# Electric field between 2 plates

1. Nov 11, 2009

### staetualex

Why electric field between 2 charged plates is sigma(surface charge density)/(2epsilonO) permitivity of free space?

2. Nov 12, 2009

### blitz.km

You are wrong brother..
The electric field between 2 charged plated is sigma/epsilonO.. provided both the plates have equal and opposite charge..
This is proved using Gauss's Law.

Cheers

3. Nov 12, 2009

### staetualex

Yeah, sorry, one plate comes with sigma/2epsilon0, another comes with sigma/2epsilon0, add them together and we get sigma/epsilon0. Anyone wants to share why is the electric field sigma/2epsilon0?

4. Nov 12, 2009

### blitz.km

5. Nov 12, 2009

### ZapperZ

Staff Emeritus
Your question is vague.
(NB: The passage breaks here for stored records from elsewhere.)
Machine-learning estimates, not calculations

Within ML-r²SCAN+rVV10, BaHfN₂(001) with a Ti₅Si₄(001) overlayer (remark: this method failed a lab check: work of separation) is found to have an ideal work of separation of 1.42 J m⁻².
Within ML-r²SCAN+rVV10, YNi₂(111) with a Pd₅B₂(201) overlayer is found to have an ideal work of separation of 3.79 J m⁻².
Within ML-r²SCAN+rVV10, Na(110) deposited on SrF₂(110) (remark: this method failed a lab check: a work of adhesion's change between two substrates) is found to have an ideal work of separation of 0.46 J m⁻².
tetragonal PbTiO₃(210) with a Mo₂N(001) overlayer was studied in ML-r²SCAN+rVV10 (remark: this method failed a lab check: work of separation), where its ideal work of separation equals 2.22 J m⁻².
PtSi(100) with a Hf(0001) overlayer was studied in ML-r²SCAN+rVV10, where its ideal work of separation equals 4.19 J m⁻².
C2/m Ni3Sn4(100) on Fm-3m MgS(100) was studied in ML-r²SCAN+rVV10 (remark: this method failed a lab check: work of separation), where its ideal work of separation equals 1.09 J m⁻².
Te₂SO₇(010) with a FeAl₃Si₂(110) overlayer was studied in ML-r²SCAN+rVV10 (remark: this method failed a lab check: work of separation), where its ideal work of separation equals 0.62 J m⁻².
LaCuOS(102) with an YZn(110) overlayer was studied in ML-r²SCAN+rVV10 (remark: this method failed a lab check: work of separation), where its ideal work of separation equals 1.57 J m⁻².
Within ML-r²SCAN+rVV10, KAuO₂(001) with a VTc(100) overlayer (remark: this method failed a lab check: work of separation) is found to have an ideal work of separation of 0.39 J m⁻².
Within ML-r²SCAN+rVV10, ZrMo₂(100) with a LaMg₃(100) overlayer is found to have an ideal work of separation of 2.86 J m⁻².
Within ML-r²SCAN+rVV10, LaSe(100) with an Al(110) overlayer is found to have an ideal work of separation of 1.07 J m⁻².
Within ML-r²SCAN+rVV10, Ta₂AlC(0001) with an YbIn(110) overlayer is found to have an ideal work of separation of 3.32 J m⁻².
Within ML-r²SCAN+rVV10, LaOF(100) with a VFeSb(100) overlayer is found to have an ideal work of separation of 1.33 J m⁻².
P63/mmc Ti2AlN(0001) on Cmcm AgCuS(001) was studied in ML-r²SCAN+rVV10 (remark: this method failed a lab check: work of separation), where its ideal work of separation equals 3.71 J m⁻².
ZrTe(112̄0) with an AuSn₄(001) overlayer was studied in ML-r²SCAN+rVV10, where its ideal work of separation equals 1.25 J m⁻².
RbTmS₂(101̄4) with a CuAl₂(101) overlayer was studied in ML-r²SCAN+rVV10 (remark: this method failed a lab check: work of separation), where its ideal work of separation equals 0.97 J m⁻².
RuAl(110) deposited on PdSi(011) was studied in ML-r²SCAN+rVV10 (remark: this method has passed no lab check, and failed one on pairs that react), where its ideal work of separation equals 3.12 J m⁻².
Within ML-r²SCAN+rVV10, LaAsTe(001) with a Co₂MnGe(100) overlayer (remark: this method failed a lab check: work of separation) is found to have an ideal work of separation of 2.32 J m⁻².
BaMg₂As₂(101̄1) with an YSi(010) overlayer was studied in ML-r²SCAN+rVV10 (remark: this method failed a lab check: work of separation), where its ideal work of separation equals 1.18 J m⁻².
PtSn(101̄1) with a Ni₃P(110) overlayer was studied in ML-r²SCAN+rVV10, where its ideal work of separation equals 2.52 J m⁻².
Within ML-r²SCAN+rVV10, PbSe(110) with a PdCoO₂(011̄2) overlayer (remark: this method failed a lab check: work of separation) is found to have an ideal work of separation of 1.14 J m⁻².
Within ML-r²SCAN+rVV10, BaMg₂Bi₂(0001) with a PdAs₂(111) overlayer (remark: this method failed a lab check: work of separation) is found to have an ideal work of separation of 1.41 J m⁻².
Within ML-r²SCAN+rVV10, TaAs(001) with an AcH₂(111) overlayer is found to have an ideal work of separation of 2.72 J m⁻².
Within ML-r²SCAN+rVV10, NiAl(110) deposited on PbWO₄(001) (remark: this method failed a lab check: a work of adhesion's change between two substrates) is found to have an ideal work of separation of 0.72 J m⁻².
tetragonal BaTiO₃(110) with a Rh(100) overlayer was studied in ML-r²SCAN+rVV10 (remark: this method failed a lab check: work of separation), where its ideal work of separation equals 1.59 J m⁻².
Within ML-r²SCAN+rVV10, Tl(0001) deposited on B-terminated Mo₂B(001) (remark: this method has passed no lab check, and failed one on pairs that react) is found to have an ideal work of separation of 1.58 J m⁻².
Within ML-r²SCAN+rVV10, BaHCl(001) with a β-Co(100) overlayer (remark: this method failed a lab check: work of separation) is found to have an ideal work of separation of 0.44 J m⁻².
PtSe₂(0001) with a RuAl(111) overlayer was studied in ML-r²SCAN+rVV10, where its ideal work of separation equals 1.9 J m⁻².
Fm-3m Pb(111) on Pnma Pt2Ge3(100) was studied in ML-r²SCAN+rVV10, where its ideal work of separation equals 1.99 J m⁻².
Within ML-r²SCAN+rVV10, Na₂O(110) with a Nb(110) overlayer (remark: this method failed a lab check: work of separation) is found to have an ideal work of separation of 1.77 J m⁻².
Ibam Ti6Ge5(011) on Pm-3m CoGa(110) was studied in ML-r²SCAN+rVV10, where its ideal work of separation equals 3.24 J m⁻².
KTbS₂(0001) with a Nb(111) overlayer was studied in ML-r²SCAN+rVV10 (remark: this method failed a lab check: work of separation), where its ideal work of separation equals 0.57 J m⁻².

Surrogate-model predictions

monoclinic Hf2Te(001)/tetragonal Ta2B(101) interface by ML-predicted r2SCAN+rVV10 => work per unit area to separate the interface into two free surfaces 2.69 J/m^2
hexagonal Zr5Ge3(10-10)/tetragonal Ca4Sb2O(001) interface by ML-predicted r2SCAN+rVV10 (remark: this method failed a lab check: work of separation) => work per unit area to separate the interface into two free surfaces 1.61 J/m^2
orthorhombic CuSbS2(100)/hexagonal CdSe(11-20) interface by ML-predicted r2SCAN+rVV10 => work per unit area to separate the interface into two free surfaces 0.36 J/m^2
monoclinic Ta2Te3(20-1)/tetragonal Sr4P2O(001) interface by ML-predicted r2SCAN+rVV10 (remark: this method failed a lab check: work of separation) => work per unit area to separate the interface into two free surfaces 0.63 J/m^2
cubic RuSi(110)/orthorhombic Ba2ZnAs2(010) interface by ML-predicted r2SCAN+rVV10 => work per unit area to separate the interface into two free surfaces 1.16 J/m^2
cubic SrS(100)/orthorhombic BaZnOS(010) interface by ML-predicted r2SCAN+rVV10 => work per unit area to separate the interface into two free surfaces 0.34 J/m^2
cubic ScPdSb(100)/cubic CdTe(100) interface by ML-predicted r2SCAN+rVV10 => work per unit area to separate the interface into two free surfaces 1.43 J/m^2
cubic Mo3Ga(100)/orthorhombic CuSe2(010) interface by ML-predicted r2SCAN+rVV10 => work per unit area to separate the interface into two free surfaces 2.95 J/m^2
Pm-3m TbZn(110) on P63/mcm Ta5N6(0001) by ML-predicted r2SCAN+rVV10 => work per unit area to separate the interface into two free surfaces 2.92 J/m^2
cubic Co(111)/tetragonal WSi2(001) interface by ML-predicted r2SCAN+rVV10 => work per unit area to separate the interface into two free surfaces 4.09 J/m^2
cubic LiTl(100)/hexagonal MgB2(10-11) interface by ML-predicted r2SCAN+rVV10 => work per unit area to separate the interface into two free surfaces 1.53 J/m^2
I4/m Hf5Te4(110) on I41/amd In2S3(001) by ML-predicted r2SCAN+rVV10 (remark: this method failed a lab check: work of separation) => work per unit area to separate the interface into two free surfaces 0.95 J/m^2
orthorhombic IrSi(011)/tetragonal Ta4N5(100) interface by ML-predicted r2SCAN+rVV10 => work per unit area to separate the interface into two free surfaces 2.27 J/m^2
cubic Y2C3(100)/monoclinic Al2O3(100) interface by ML-predicted r2SCAN+rVV10 (remark: this method failed a lab check: work of separation) => work per unit area to separate the interface into two free surfaces 1.03 J/m^2
W(111) (Im-3m)/rhombohedral Ba3V2O8(01-12) interface by ML-predicted r2SCAN+rVV10 (remark: this method failed a lab check: work of separation) => work per unit area to separate the interface into two free surfaces 1.25 J/m^2
Im-3m V(100) on P63mc InN(10-10) by ML-predicted r2SCAN+rVV10 (remark: this method failed a lab check: work of separation) => work per unit area to separate the interface into two free surfaces 3.41 J/m^2
rhombohedral NaLuS2(10-14)/orthorhombic MoO3(100) interface by ML-predicted r2SCAN+rVV10 => work per unit area to separate the interface into two free surfaces 0.68 J/m^2
cubic HfRu(111)/InSe(0001) (P-6m2) interface by ML-predicted r2SCAN+rVV10 (remark: this method failed a lab check: work of separation) => work per unit area to separate the interface into two free surfaces 1.84 J/m^2
tetragonal PbF4(001)/trigonal HfS2(0001) interface by ML-predicted r2SCAN+rVV10 => work per unit area to separate the interface into two free surfaces 0.22 J/m^2
hexagonal Ru(10-10)/tetragonal Ta2Si(101) interface by ML-predicted r2SCAN+rVV10 => work per unit area to separate the interface into two free surfaces 5.22 J/m^2
cubic V(111)/cubic Fe(100) interface by ML-predicted r2SCAN+rVV10 => work per unit area to separate the interface into two free surfaces 5.39 J/m^2
tetragonal MoO2(101)/cubic PbF2(111) interface by ML-predicted r2SCAN+rVV10 (remark: this method failed a lab check: work of separation) => work per unit area to separate the interface into two free surfaces 1.48 J/m^2
orthorhombic Bi2Al4O9(001)/tetragonal ThOS(001) interface by ML-predicted r2SCAN+rVV10 => work per unit area to separate the interface into two free surfaces 0.48 J/m^2
orthorhombic AuSn4(001)/orthorhombic RuSb2(110) interface by ML-predicted r2SCAN+rVV10 (remark: this method failed a lab check: work of separation) => work per unit area to separate the interface into two free surfaces 1.2 J/m^2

Surrogate-model predictions

beta-gallium sesquioxide, Ga-site Li next to a native O interstitial
functional: ML-predicted HSE
remark: shallow levels aren't counted
ε(−/2−) − E_v: 2.6 eV

tetragonal tin(II) oxide (P4/nmm, No. 129), interstitial W diffusion, 1+ charge state
functional: ML-r²SCAN
migration barrier: 1.11 eV

zircon-type ZrSiO4, Si-site Ba next to Si-site Mn
functional: estimated HSE
complex binding energy (neutral defects, energy released on pairing): 0.84 eV

zincblende gallium monoarsenide (F-43m, No. 216), Ga-site Cd next to a vacancy on the Ga sublattice
functional: ML-estimated HSE
remark: shallow levels aren't counted
ε(3−/4−) − E_v: 1.22 eV

zincblende zinc monoselenide, vacancy on the Zn sublattice next to an O interstitial defect
functional: ML-HSE
remark: shallow levels aren't counted
ε(−/2−) − E_v: 1.11 eV

GeO2 (P3121), Te migration by the vacancy mechanism, α-quartz, on O's site, paired with a vacancy of O, charge +2
functional: surrogate r²SCAN
migration barrier: 3.09 eV

4H-SiC (P63mc), Al on Si's site next to Sn on C's site
functional: estimated HSE
complex binding energy ((Al_Si-Sn_C)[0] formed from Al_Si[−] + Sn_C[+], energy released on pairing): 0.86 eV

rutile tin(IV) oxide, Sn-site La next to a Fe interstitial defect
functional: ML-predicted HSE
remark: shallow levels aren't counted
ε(+/0) − E_v: 2.35 eV

cubic boron monoarsenide, As-on-B antisite next to B-site Cd
functional: surrogate HSE
remark: shallow levels aren't counted
ε(+/0) − E_v: 1.27 eV

2H-tungsten(IV) selenide, W-site Mo next to W-site Na
functional: ML-estimated HSE
remark: shallow levels aren't counted
ε(+/0) − E_v: 0.03 eV

HfO2 (Pca21), Mo on Hf's site next to Sr on Hf's site
functional: ML-predicted HSE
complex binding energy ((Mo_Hf-Sr_Hf)[3−] formed from Mo_Hf[−] + Sr_Hf[2−], energy released on pairing): -0.13 eV

Cu2O (Pn-3m), Ar migration by the interstitial mechanism, cuprite, charge 0
functional: estimated r²SCAN
migration barrier: 0.38 eV

A-lanthanum sesquioxide, La-site Fe next to La-site Y
functional: ML-HSE
remark: shallow levels aren't counted
ε(0/−) − E_v: 2.75 eV

wurtzite gallium mononitride, Ga-site B next to Ga-site Ba
functional: ML-predicted HSE
remark: shallow levels aren't counted
ε(+/0) − E_v: 0.64 eV

zincblende zinc telluride (F-43m, No. 216), interstitial Bi diffusion, 1+ charge state
functional: estimated r²SCAN
migration barrier: 0.86 eV

β-trisilicon tetranitride, Si-site Sn next to a C interstitial defect
functional: ML-HSE
remark: shallow levels aren't counted
ε(2−/3−) − E_v: 5.67 eV

α-quartz silicon(IV) oxide (P3221, No. 154), Si-site B next to Si-site Na
functional: estimated HSE
complex binding energy ((B_Si-Na_Si)[−] formed from B_Si[−] + Na_Si[0], energy released on pairing): 2.14 eV

monoclinic zirconium(IV) oxide (P21/c, No. 14), Zr-site Ga next to a N interstitial defect
functional: estimated HSE
complex binding energy ((Ga_Zr-N_i)[2+] formed from Ga_Zr[−] + N_i[3+], energy released on pairing): 2.1 eV

CuAu-type In0.5Ga0.5As, In-site Nb next to Ga-site Re, chemically ordered alloy
functional: surrogate HSE
complex binding energy ((Nb_In-Re_Ga)[2+] formed from Nb_In[0] + Re_Ga[2+], energy released on pairing): 0.15 eV

wurtzite zinc monoxide (P63mc, No. 186), Zn-site Be next to Zn-site Na
functional: estimated HSE
complex binding energy (Fermi energy at mid-gap, energy released on pairing): 0.18 eV

ordered Hf0.5Zr0.5O2 (Pc, No. 7), Hf-site P next to Hf-site Ta, chemically ordered alloy
functional: estimated HSE
remark: shallow levels aren't counted
E_c − ε(2−/3−): 0.59 eV

HfSiO4 (I41/amd), Y on Hf's site next to interstitial F
functional: surrogate HSE
complex binding energy ((Y_Hf-F_i)[−] formed from Y_Hf[−] + F_i[0], energy released on pairing): 0.43 eV

cubic aluminium arsenide, Al-site La next to a H interstitial defect
functional: ML-HSE
complex binding energy ((La_Al-H_i)[+] formed from La_Al[0] + H_i[+], energy released on pairing): 0.42 eV

Si (Fd-3m), Be migration by the interstitial mechanism, diamond-cubic, charge 0
functional: ML-r²SCAN
migration barrier: 0.73 eV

Are you asking HOW one derives such an electric field for that configuration? If you are, then you already had your answer via Gauss's law. If you are asking on how to make such a derivation, then you need to make further elaboration on your academic background, i.e. have you been taught Gauss's law and how to apply it? And this needs to be done in the HW/Coursework forum.

Zz.

6. Nov 12, 2009

### staetualex

Finished high school, no college (19). I was studying Coloumb's law, electric flux and so on, and i stumbled upon that formula. Just wanted to know why the formula valid. That link, with gauss law, it may help me prove myself, just need to crunch the numbers.